## WHAT TO PRODUCE
According to the report on next-word prediction below, what percentage of word instances do the 100 most frequent words account for?

This report is published at the halfway point of a project to predict the next word in a sentence. It contains a summary of the distribution of words and sequences of words in a sample of English text from the internet. The report summarises my findings so far and will outline a plan to complete the project.
The dataset is curated and known as the HC Corpora. It contains data from twitter, blogs and news articles.
if(!file.exists("Coursera-SwiftKey.zip")) {
training.url <- "https://d396qusza40orc.cloudfront.net/dsscapstone/dataset/Coursera-SwiftKey.zip"
download.file(training.url, "Coursera-SwiftKey.zip")
unzip("Coursera-SwiftKey.zip")
}
con.twitter <- file("final\\en_US\\en_US.twitter.txt", open="rb")
con.blogs <- file("final\\en_US\\en_US.blogs.txt", open="rb")
con.news <- file("final\\en_US\\en_US.news.txt", open="rb")
twitter <- readLines(con.twitter, encoding = "UTF-8", skipNul = TRUE)
blogs <- readLines(con.blogs, encoding = "UTF-8", skipNul = TRUE)
news <- readLines(con.news, encoding = "UTF-8", skipNul = TRUE)
close(con.twitter)
close(con.news)
close(con.blogs)
A new TokeniseText function simplifies the text into tokens that are easier to model. This separates the words (tokens) for each piece of text. These words are lower case and contain no numbers or whitespace; punctuation is limited to hyphens and apostrophes within words.
source("next-word-functions.R")
twitter.tokens <- sapply(twitter, TokeniseText)
blogs.tokens <- sapply(blogs, TokeniseText)
news.tokens <- sapply(news, TokeniseText)
A new CountWords function produces a summary table with the count of each unique word. This information can be used to produce the word frequency table. The code to produce this table is omitted for brevity.
| name | line.count | word.count | unique.words | words.per.line | average.frequency |
|---|---|---|---|---|---|
| 2,360,148 | 29,647,990 | 363,503 | 13 | 82 | |
| Blogs | 899,288 | 37,319,338 | 341,745 | 41 | 109 |
| News | 1,010,242 | 33,696,664 | 307,317 | 33 | 110 |
| Total | 4,269,678 | 100,663,992 | 738,308 | 24 | 136 |
The word cloud below shows the 100 most frequent words. These account for 46% of word instances. The most frequent word is “the”, which occurs 4768355 times and accounts for 5% of word instances.
set.seed(1234)
library(wordcloud, quietly = TRUE)

## RECORDED INFORMATION
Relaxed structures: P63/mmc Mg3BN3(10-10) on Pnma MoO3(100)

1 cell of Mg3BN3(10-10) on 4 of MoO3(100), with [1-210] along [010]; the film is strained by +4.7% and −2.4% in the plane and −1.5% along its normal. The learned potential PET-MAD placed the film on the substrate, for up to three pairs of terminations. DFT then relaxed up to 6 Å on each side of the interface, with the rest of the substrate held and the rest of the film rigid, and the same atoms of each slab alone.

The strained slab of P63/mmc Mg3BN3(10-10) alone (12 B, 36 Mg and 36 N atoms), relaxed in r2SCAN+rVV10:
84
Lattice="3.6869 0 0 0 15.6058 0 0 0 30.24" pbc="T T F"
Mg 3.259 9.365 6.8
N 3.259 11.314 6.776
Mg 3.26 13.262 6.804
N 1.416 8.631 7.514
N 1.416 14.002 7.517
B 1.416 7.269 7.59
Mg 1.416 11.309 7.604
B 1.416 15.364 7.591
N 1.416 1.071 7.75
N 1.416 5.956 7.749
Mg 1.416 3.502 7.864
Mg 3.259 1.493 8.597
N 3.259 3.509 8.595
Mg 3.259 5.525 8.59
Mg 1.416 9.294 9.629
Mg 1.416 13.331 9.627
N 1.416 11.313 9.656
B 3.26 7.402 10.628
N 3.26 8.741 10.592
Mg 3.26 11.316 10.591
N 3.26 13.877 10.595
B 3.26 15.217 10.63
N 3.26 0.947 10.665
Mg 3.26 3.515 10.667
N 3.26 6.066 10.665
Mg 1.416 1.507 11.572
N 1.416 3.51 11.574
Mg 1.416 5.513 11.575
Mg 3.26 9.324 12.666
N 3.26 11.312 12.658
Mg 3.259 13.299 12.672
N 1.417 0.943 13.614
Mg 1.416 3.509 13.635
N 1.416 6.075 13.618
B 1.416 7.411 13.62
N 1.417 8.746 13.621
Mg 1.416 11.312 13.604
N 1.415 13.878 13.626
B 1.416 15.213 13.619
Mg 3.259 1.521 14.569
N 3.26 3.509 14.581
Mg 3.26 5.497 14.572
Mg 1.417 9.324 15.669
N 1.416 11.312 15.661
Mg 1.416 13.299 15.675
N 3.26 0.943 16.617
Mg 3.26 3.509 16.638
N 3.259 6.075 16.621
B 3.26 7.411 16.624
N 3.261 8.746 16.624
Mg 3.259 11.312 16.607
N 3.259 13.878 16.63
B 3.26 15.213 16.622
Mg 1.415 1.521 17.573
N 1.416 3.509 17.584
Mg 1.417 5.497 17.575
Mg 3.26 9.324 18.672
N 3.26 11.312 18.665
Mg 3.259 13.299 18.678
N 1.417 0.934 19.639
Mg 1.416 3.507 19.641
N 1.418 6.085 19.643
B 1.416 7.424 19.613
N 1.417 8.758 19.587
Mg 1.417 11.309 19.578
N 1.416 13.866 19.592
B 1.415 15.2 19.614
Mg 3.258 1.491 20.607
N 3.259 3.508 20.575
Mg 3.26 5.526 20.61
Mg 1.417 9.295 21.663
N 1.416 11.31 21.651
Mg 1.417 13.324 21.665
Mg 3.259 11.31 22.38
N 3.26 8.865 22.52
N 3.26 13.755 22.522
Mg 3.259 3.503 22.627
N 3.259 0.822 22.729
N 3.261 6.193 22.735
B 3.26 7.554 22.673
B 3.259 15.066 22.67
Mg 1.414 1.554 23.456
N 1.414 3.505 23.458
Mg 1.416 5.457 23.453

## SOLUTION TO THIS EXERCISE
They account for 46% of word instances.